Work to be completed = In the following listing, find the lines containing "crystallographic" and report them.

□ □ □

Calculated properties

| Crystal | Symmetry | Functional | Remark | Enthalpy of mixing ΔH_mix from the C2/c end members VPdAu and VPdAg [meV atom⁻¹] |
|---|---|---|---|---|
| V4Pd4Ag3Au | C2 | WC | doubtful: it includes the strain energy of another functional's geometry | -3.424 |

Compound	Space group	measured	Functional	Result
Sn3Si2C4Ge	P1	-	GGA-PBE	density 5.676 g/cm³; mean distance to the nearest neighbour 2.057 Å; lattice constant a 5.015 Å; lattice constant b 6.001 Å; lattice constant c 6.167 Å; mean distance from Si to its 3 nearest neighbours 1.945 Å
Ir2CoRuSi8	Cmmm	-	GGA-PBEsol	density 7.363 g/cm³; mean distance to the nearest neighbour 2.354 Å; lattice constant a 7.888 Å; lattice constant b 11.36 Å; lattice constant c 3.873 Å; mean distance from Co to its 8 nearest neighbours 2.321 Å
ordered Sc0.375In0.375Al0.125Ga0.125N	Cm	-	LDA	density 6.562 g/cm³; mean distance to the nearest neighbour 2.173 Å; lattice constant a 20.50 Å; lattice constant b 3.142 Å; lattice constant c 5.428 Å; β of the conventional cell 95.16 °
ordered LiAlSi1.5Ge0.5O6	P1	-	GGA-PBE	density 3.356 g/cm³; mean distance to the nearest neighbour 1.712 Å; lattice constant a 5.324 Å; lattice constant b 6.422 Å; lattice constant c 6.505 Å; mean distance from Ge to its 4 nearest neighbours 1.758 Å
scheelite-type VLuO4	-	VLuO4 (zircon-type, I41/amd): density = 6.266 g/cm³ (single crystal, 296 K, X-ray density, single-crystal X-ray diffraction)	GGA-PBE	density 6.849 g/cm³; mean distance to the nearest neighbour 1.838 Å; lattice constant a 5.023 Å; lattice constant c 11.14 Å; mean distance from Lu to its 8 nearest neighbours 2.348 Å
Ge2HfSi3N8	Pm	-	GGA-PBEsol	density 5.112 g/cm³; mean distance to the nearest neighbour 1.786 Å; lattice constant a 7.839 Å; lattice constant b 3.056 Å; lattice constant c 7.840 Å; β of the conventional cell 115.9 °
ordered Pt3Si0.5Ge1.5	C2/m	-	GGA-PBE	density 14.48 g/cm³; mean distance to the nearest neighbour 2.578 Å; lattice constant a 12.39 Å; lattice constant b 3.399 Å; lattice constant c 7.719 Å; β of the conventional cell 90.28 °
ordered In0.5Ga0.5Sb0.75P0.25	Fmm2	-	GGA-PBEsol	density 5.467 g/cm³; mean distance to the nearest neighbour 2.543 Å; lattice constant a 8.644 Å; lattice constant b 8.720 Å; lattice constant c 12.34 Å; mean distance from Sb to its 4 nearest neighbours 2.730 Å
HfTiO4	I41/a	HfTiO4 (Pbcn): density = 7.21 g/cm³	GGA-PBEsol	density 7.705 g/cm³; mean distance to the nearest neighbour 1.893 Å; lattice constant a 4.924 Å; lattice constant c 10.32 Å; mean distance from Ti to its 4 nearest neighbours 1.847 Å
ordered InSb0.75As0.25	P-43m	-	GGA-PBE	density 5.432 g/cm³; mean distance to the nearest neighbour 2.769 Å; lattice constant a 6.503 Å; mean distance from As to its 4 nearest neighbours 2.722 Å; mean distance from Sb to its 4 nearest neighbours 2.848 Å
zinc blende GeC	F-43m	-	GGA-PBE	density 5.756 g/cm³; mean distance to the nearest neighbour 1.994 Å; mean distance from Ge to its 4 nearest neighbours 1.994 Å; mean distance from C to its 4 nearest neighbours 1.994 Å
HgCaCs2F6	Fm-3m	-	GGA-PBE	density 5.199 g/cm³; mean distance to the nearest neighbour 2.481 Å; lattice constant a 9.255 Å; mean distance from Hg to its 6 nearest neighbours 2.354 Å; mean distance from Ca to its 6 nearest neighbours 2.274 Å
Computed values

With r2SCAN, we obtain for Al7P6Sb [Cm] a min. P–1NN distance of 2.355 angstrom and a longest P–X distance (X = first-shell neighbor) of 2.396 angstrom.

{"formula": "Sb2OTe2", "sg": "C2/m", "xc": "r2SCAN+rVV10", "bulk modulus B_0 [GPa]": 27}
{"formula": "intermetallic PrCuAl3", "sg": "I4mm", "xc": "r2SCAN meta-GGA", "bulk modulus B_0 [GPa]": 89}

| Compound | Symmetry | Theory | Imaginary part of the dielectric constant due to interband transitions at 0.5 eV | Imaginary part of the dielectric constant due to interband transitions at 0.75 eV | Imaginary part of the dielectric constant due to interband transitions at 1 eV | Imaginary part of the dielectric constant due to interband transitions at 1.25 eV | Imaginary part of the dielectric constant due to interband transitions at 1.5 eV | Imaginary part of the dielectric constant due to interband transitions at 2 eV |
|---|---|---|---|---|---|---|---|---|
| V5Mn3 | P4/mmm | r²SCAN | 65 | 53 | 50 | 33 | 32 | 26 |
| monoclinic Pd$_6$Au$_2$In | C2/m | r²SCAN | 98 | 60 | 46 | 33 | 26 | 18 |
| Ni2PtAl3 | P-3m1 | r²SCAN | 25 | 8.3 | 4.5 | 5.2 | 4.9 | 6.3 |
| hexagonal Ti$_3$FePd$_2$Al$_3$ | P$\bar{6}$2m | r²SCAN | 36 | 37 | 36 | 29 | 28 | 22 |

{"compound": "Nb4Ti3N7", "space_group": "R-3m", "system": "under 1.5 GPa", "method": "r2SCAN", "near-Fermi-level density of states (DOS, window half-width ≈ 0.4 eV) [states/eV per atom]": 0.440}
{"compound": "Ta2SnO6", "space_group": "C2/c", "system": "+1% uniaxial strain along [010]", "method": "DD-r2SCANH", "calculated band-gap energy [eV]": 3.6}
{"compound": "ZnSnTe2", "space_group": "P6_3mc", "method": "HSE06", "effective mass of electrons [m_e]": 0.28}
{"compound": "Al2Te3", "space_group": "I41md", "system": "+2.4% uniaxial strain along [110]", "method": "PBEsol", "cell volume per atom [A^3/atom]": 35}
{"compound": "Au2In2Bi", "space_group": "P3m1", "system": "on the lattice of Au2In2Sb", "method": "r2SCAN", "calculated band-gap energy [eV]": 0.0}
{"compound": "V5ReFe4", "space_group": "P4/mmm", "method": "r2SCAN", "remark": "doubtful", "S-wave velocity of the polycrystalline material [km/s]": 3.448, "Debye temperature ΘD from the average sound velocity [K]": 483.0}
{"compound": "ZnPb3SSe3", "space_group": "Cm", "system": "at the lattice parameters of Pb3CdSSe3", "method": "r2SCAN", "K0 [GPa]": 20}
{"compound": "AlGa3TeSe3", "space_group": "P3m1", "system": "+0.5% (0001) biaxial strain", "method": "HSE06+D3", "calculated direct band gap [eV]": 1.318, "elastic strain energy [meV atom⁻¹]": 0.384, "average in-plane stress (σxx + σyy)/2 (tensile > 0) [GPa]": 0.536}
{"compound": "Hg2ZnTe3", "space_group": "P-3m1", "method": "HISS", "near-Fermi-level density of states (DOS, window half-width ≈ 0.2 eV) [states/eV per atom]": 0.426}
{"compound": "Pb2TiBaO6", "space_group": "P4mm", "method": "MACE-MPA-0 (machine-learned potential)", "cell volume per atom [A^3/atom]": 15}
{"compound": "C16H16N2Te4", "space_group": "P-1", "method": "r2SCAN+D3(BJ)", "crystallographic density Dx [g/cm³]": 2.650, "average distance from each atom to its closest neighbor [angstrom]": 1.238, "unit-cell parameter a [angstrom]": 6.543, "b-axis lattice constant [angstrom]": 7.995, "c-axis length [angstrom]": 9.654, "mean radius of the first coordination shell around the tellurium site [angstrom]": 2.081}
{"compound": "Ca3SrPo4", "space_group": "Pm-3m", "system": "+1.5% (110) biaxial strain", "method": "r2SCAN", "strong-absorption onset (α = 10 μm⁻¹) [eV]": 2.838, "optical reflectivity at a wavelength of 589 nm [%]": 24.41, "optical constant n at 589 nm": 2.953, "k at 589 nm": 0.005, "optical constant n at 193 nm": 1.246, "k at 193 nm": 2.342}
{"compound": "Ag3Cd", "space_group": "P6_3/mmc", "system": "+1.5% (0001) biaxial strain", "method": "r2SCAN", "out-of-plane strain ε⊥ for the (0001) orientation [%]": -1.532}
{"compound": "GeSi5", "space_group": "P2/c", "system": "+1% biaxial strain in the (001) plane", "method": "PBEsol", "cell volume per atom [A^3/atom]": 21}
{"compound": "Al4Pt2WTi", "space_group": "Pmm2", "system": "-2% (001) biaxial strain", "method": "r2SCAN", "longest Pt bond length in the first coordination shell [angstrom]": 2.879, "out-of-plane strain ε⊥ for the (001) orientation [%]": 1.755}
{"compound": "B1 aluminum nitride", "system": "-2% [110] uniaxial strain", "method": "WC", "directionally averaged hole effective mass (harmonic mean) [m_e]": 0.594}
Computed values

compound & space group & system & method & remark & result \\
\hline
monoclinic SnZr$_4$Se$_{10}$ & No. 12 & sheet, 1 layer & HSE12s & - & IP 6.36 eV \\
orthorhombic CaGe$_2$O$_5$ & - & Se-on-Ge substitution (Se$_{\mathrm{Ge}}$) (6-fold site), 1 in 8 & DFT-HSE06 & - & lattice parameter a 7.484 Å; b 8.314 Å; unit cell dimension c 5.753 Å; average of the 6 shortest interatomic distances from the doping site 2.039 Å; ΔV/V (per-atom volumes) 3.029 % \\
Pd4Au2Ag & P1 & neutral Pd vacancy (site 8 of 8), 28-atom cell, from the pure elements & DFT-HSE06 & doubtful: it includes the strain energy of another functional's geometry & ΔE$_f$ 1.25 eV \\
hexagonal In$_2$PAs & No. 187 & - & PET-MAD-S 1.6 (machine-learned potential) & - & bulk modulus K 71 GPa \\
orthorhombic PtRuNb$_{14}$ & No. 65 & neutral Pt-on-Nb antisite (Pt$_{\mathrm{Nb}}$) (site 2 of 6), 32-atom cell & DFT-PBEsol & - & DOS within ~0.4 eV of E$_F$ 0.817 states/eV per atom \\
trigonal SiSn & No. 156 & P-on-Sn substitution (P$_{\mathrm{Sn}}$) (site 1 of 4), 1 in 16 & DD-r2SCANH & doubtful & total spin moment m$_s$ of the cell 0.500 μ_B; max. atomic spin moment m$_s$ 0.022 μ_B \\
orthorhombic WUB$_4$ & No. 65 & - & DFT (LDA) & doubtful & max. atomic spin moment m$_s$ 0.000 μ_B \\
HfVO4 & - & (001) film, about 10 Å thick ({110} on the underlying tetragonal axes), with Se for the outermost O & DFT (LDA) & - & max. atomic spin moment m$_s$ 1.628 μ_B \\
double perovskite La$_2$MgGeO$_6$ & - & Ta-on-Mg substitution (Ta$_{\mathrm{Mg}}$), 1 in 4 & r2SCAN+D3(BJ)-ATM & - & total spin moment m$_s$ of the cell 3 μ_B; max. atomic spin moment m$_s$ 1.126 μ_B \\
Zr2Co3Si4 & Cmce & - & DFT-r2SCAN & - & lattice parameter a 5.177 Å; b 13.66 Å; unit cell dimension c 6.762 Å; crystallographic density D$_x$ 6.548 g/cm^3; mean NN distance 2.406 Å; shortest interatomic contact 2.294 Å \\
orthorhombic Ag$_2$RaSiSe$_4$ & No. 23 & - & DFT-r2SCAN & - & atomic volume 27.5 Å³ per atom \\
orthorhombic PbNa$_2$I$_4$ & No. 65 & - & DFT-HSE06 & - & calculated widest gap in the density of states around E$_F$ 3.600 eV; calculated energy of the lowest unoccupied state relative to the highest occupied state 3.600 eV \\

□ □ □

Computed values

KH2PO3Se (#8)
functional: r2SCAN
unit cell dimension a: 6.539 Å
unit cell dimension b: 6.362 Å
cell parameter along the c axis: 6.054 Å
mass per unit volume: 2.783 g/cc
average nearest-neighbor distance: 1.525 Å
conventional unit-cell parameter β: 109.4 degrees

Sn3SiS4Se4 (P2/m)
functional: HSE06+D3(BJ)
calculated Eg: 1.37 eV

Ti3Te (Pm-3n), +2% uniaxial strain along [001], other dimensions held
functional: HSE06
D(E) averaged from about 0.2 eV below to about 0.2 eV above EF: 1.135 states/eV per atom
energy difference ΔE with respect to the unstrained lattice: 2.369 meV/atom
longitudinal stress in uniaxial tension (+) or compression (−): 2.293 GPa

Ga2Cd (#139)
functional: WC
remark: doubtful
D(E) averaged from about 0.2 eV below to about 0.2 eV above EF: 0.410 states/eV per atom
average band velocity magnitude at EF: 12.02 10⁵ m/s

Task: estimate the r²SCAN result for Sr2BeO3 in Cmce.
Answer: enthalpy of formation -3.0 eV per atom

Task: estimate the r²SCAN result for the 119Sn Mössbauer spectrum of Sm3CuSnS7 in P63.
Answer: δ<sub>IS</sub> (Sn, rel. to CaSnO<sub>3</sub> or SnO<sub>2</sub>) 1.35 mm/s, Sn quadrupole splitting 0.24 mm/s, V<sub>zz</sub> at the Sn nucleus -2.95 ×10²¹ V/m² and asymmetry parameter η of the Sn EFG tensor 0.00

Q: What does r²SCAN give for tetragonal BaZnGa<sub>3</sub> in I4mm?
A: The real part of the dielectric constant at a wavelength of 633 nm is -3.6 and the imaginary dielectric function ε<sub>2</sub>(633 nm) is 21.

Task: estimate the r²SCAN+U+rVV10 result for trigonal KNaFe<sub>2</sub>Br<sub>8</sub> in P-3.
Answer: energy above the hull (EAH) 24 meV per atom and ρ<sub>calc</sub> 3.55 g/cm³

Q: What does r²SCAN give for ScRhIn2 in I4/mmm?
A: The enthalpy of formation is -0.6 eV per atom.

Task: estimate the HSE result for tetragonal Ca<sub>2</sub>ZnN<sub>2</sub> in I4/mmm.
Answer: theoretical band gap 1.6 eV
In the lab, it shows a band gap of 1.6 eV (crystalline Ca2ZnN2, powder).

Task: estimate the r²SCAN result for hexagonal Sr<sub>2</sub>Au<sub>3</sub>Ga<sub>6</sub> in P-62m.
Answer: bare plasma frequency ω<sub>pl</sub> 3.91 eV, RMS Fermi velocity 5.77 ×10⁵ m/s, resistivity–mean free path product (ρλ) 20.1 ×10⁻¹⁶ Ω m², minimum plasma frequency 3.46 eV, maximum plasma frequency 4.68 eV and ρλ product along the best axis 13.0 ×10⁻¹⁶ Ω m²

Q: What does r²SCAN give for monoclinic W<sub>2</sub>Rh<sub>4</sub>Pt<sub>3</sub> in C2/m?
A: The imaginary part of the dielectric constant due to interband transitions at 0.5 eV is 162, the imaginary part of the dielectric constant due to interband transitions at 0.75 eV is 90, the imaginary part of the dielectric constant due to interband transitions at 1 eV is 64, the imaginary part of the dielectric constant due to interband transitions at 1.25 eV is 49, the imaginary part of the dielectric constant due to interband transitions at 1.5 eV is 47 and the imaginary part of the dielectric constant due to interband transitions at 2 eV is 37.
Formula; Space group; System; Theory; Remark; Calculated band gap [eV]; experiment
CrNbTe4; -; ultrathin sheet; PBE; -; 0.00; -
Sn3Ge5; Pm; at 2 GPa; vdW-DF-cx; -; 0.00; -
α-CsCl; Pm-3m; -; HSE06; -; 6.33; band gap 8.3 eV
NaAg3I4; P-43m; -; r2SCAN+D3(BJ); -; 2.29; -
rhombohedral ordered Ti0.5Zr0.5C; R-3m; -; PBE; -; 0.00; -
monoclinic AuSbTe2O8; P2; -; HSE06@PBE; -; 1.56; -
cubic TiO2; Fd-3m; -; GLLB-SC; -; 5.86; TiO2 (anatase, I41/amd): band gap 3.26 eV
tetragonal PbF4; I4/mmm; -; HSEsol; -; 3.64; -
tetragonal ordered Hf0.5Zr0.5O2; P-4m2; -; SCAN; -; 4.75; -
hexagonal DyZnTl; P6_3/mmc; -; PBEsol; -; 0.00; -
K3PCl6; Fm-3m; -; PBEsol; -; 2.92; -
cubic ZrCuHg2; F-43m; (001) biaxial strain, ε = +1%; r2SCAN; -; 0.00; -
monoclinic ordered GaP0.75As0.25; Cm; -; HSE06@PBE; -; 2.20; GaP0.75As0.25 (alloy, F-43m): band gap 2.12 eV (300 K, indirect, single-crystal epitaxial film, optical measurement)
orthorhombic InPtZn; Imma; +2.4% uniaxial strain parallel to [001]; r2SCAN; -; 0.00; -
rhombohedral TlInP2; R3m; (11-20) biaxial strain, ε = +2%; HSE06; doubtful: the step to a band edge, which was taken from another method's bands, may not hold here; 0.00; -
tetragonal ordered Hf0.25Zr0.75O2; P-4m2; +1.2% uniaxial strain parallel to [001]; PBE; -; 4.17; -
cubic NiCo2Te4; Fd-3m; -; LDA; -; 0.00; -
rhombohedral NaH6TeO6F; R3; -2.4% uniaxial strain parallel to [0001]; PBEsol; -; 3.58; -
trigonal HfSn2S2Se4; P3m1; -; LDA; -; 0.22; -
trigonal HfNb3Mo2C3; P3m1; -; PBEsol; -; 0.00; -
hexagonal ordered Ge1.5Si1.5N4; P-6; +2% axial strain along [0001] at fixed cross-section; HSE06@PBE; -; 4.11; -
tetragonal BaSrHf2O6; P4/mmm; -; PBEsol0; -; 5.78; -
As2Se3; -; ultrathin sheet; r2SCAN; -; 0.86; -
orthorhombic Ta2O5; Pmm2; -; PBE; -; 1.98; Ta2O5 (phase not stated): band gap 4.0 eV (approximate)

□ □ □

Exercise output =
{"compound": "C16H16N2Te4", "space_group": "P-1", "method": "r2SCAN+D3(BJ)", "crystallographic density Dx [g/cm³]": 2.650, "average distance from each atom to its closest neighbor [angstrom]": 1.238, "unit-cell parameter a [angstrom]": 6.543, "b-axis lattice constant [angstrom]": 7.995, "c-axis length [angstrom]": 9.654, "mean radius of the first coordination shell around the tellurium site [angstrom]": 2.081}
Zr2Co3Si4 & Cmce & - & DFT-r2SCAN & - & lattice parameter a 5.177 Å; b 13.66 Å; unit cell dimension c 6.762 Å; crystallographic density D$_x$ 6.548 g/cm^3; mean NN distance 2.406 Å; shortest interatomic contact 2.294 Å \\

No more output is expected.